- **INSTRUCTIONS TO FOLLOW**
List, in order of appearance, the names of all the header fields in the email on virtio IRQ hardening below, from "Bcc" through "In-Reply-To", leaving out their values.

- **READING PASSAGE**
[no subject]

[Date Prev][Date Next][Thread Prev][Thread Next][Date Index][Thread Index]

 



Bcc: 
Subject: Re: [PATCH 3/3] virtio: harden vring IRQ
Message-ID: <20220325021422-mutt-send-email-mst@xxxxxxxxxx>
Reply-To: 
In-Reply-To: <f7046303-7d7d-e39f-3c71-3688126cc812@xxxxxxxxxx>

On Fri, Mar 25, 2022 at 11:04:08AM +0800, Jason Wang wrote:
> 
> 在 2022/3/24 下午7:03, Michael S. Tsirkin 写道:
> > On Thu, Mar 24, 2022 at 04:40:04PM +0800, Jason Wang wrote:
> > > This is a rework on the previous IRQ hardening that is done for
> > > virtio-pci where several drawbacks were found and were reverted:
> > > 
> > > 1) try to use IRQF_NO_AUTOEN which is not friendly to affinity managed IRQ
> > >     that is used by some device such as virtio-blk
> > > 2) done only for PCI transport
> > > 
> > > In this patch, we tries to borrow the idea from the INTX IRQ hardening
> > > in the reverted commit 080cd7c3ac87 ("virtio-pci: harden INTX interrupts")

- **DATA RECORDS**
Relaxed structures: WMoS3Se

Sheets with different numbers of (100) layers were taken from layered WMoS3Se, stacked as in the bulk. Indices refer to the conventional cell of the ordered crystal (Cm). Each sheet stands free in vacuum, and its atoms and in-plane lattice relaxed.

WMoS3Se (Cm), relaxed in r2SCAN+D3(BJ) (VASP):
{"group": "Cm", "cell": {"a": 12.673, "b": 3.203, "c": 5.546, "beta": 98.21}, "sites": [["Mo", "2a", 0.0032, 0, 0.9994], ["S", "2a", 0.1248, 0.5, 0.2088], ["S", "2a", 0.1273, 0, 0.7069], ["S", "2a", 0.3803, 0.5, 0.6271], ["Se", "2a", 0.3671, 0, 0.1235], ["W", "2a", 0.0033, 0.5, 0.503]]}

A sheet of WMoS3Se (Cm), 1 layer, relaxed in r2SCAN+D3(BJ) (VASP):
6
Lattice="3.2032 0 0 0 5.5469 0 0 0 16.2908" pbc="T T F"
Se 1.602 4.621 6.508
S 0 1.852 6.682
Mo 0 0.008 8.219
W 1.602 2.765 8.225
S 1.602 4.618 9.749
S 0 1.853 9.78

A sheet of WMoS3Se (Cm), 1 layer, relaxed in PBE+D3(BJ) (GPAW):
6
Lattice="3.1856 0 0 0 5.5155 0 0 0 16.2908" pbc="T T F"
Se 1.593 4.597 6.492
S 0 1.84 6.666
Mo 0 0.008 8.22
W 1.593 2.749 8.225
S 0 1.84 9.795
S 1.593 4.594 9.764

A sheet of WMoS3Se (Cm), 2 layers, relaxed in r2SCAN+D3(BJ) (VASP):
12
Lattice="3.2029 0 0 0 5.5459 0 0 0 22.4125" pbc="T T F"
Se 1.601 4.621 6.412
S 0 1.851 6.584
Mo 0 0.009 8.123
W 1.601 2.764 8.126
S 1.601 4.615 9.65
S 0 1.855 9.682
Se 0 5.522 12.732
S 1.601 2.754 12.899
Mo 1.601 0.911 14.438
W 0 3.665 14.443
S 1.601 2.755 15.998
S 0 5.518 15.968

A sheet of WMoS3Se (Cm), 2 layers, relaxed in PBE+D3(BJ) (GPAW):
12
Lattice="3.185 0 0 0 5.5143 0 0 0 22.4125" pbc="T T F"
Se 1.593 4.599 6.472
S 0 1.84 6.643
Mo 0 0.01 8.2
W 1.593 2.749 8.202
S 1.593 4.591 9.739
S 0 1.845 9.771
Se 0 5.491 12.643
S 1.593 2.735 12.808
Mo 1.593 0.904 14.364
W 0 3.643 14.368
S 1.593 2.735 15.938
S 0 5.487 15.908

A sheet of WMoS3Se (Cm), 3 layers, relaxed in r2SCAN+D3(BJ) (VASP):
18
Lattice="3.2028 0 0 0 5.5456 0 0 0 28.5343" pbc="T T F"
Se 1.601 4.624 6.321
S 0 1.855 6.493
Mo 0 0.012 8.032
W 1.601 2.767 8.036
S 0 1.859 9.591
S 1.601 4.618 9.559
Se 0 5.522 12.636
S 1.601 2.753 12.801
Mo 1.601 0.911 14.342
W 0 3.664 14.345
S 1.601 2.757 15.901
S 0 5.516 15.869
Se 1.601 0.875 18.945
S 0 3.653 19.111
Mo 0 1.809 20.651
W 1.601 4.564 20.656
S 1.601 0.871 22.181
S 0 3.653 22.211

A sheet of WMoS3Se (Cm), 3 layers, relaxed in PBE+D3(BJ) (GPAW):
18
Lattice="3.1848 0 0 0 5.5139 0 0 0 28.5343" pbc="T T F"
Se 1.592 4.599 6.457
S 0 1.84 6.628
Mo 0 0.01 8.185
W 1.592 2.749 8.187
S 1.592 4.591 9.724
S 0 1.845 9.756
Se 0 5.493 12.623
S 1.592 2.736 12.786
Mo 1.592 0.907 14.343
W 0 3.643 14.344
S 1.592 2.74 15.914
S 0 5.486 15.882
Se 1.592 0.874 18.78
S 0 3.632 18.945
Mo 0 1.801 20.501
W 1.592 4.539 20.505
S 1.592 0.87 22.045
S 0 3.632 22.075
Relaxed crystal structures

Ta2Ni3 (P4/nmm), relaxed in r2SCAN+rVV10:
{"group": "P4/nmm", "origin": 2, "cell": {"a": 3.132, "c": 13.581}, "sites": [["Ta", "2c", 0.25, 0.25, 0.0677], ["Ta", "2c", 0.25, 0.25, 0.6439], ["Ni", "2c", 0.25, 0.25, 0.2605], ["Ni", "2c", 0.25, 0.25, 0.4521], ["Ni", "2c", 0.25, 0.25, 0.8364]]}

ScTaCN (P4/nmm), relaxed in r2SCAN+rVV10:
{"group": "P4/nmm", "origin": 2, "cell": {"a": 3.149, "c": 8.962}, "sites": [["Ta", "2c", 0.25, 0.25, 0.1234], ["N", "2c", 0.25, 0.25, 0.3731], ["Sc", "2c", 0.25, 0.25, 0.6241], ["C", "2c", 0.25, 0.25, 0.8771]]}

ScTa2C2N (P4/nmm), relaxed in r2SCAN+rVV10:
{"group": "P4/nmm", "origin": 2, "cell": {"a": 3.153, "c": 13.373}, "sites": [["Ta", "2c", 0.25, 0.25, 0.0825], ["C", "2c", 0.25, 0.25, 0.2491], ["Sc", "2c", 0.25, 0.25, 0.4181], ["N", "2c", 0.25, 0.25, 0.5858], ["Ta", "2c", 0.25, 0.25, 0.7502], ["C", "2c", 0.25, 0.25, 0.9163]]}

HfTaC2 (P4/nmm), relaxed in r2SCAN+rVV10:
{"group": "P4/nmm", "origin": 2, "cell": {"a": 3.21, "c": 9.06}, "sites": [["Ta", "2c", 0.25, 0.25, 0.1257], ["C", "2c", 0.25, 0.25, 0.3684], ["Hf", "2c", 0.25, 0.25, 0.626], ["C", "2c", 0.25, 0.25, 0.8794]]}

LuTaCN (P4/nmm), relaxed in r2SCAN+rVV10:
{"group": "P4/nmm", "origin": 2, "cell": {"a": 3.221, "c": 9.216}, "sites": [["Ta", "2c", 0.25, 0.25, 0.1183], ["N", "2c", 0.25, 0.25, 0.3688], ["Lu", "2c", 0.25, 0.25, 0.6291], ["C", "2c", 0.25, 0.25, 0.883]]}

LuTa3C3N (P4/nmm), relaxed in LDA:
{"group": "P4/nmm", "origin": 2, "cell": {"a": 3.153, "c": 17.896}, "sites": [["Ta", "2c", 0.25, 0.25, 0.0626], ["C", "2c", 0.25, 0.25, 0.185], ["Ta", "2c", 0.25, 0.25, 0.307], ["N", "2c", 0.25, 0.25, 0.4324], ["Lu", "2c", 0.25, 0.25, 0.5648], ["C", "2c", 0.25, 0.25, 0.6931], ["Ta", "2c", 0.25, 0.25, 0.8152], ["C", "2c", 0.25, 0.25, 0.9391]]}

LuTaCN (P4/nmm), relaxed in LDA:
{"group": "P4/nmm", "origin": 2, "cell": {"a": 3.192, "c": 18.135}, "sites": [["Ta", "2c", 0.25, 0.25, 0.0602], ["C", "2c", 0.25, 0.25, 0.1804], ["Lu", "2c", 0.25, 0.25, 0.3072], ["N", "2c", 0.25, 0.25, 0.4356], ["Lu", "2c", 0.25, 0.25, 0.5645], ["N", "2c", 0.25, 0.25, 0.6959], ["Ta", "2c", 0.25, 0.25, 0.8184], ["C", "2c", 0.25, 0.25, 0.939]]}

MgTaCO (P4/nmm), relaxed in r2SCAN+rVV10:
{"group": "P4/nmm", "origin": 2, "cell": {"a": 3.083, "c": 8.812}, "sites": [["Ta", "2c", 0.25, 0.25, 0.1198], ["O", "2c", 0.25, 0.25, 0.384], ["Mg", "2c", 0.25, 0.25, 0.6171], ["C", "2c", 0.25, 0.25, 0.8699]]}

- **ANSWER TO THIS PROBLEM**
- Bcc
- Subject
- Message-ID
- Reply-To
- In-Reply-To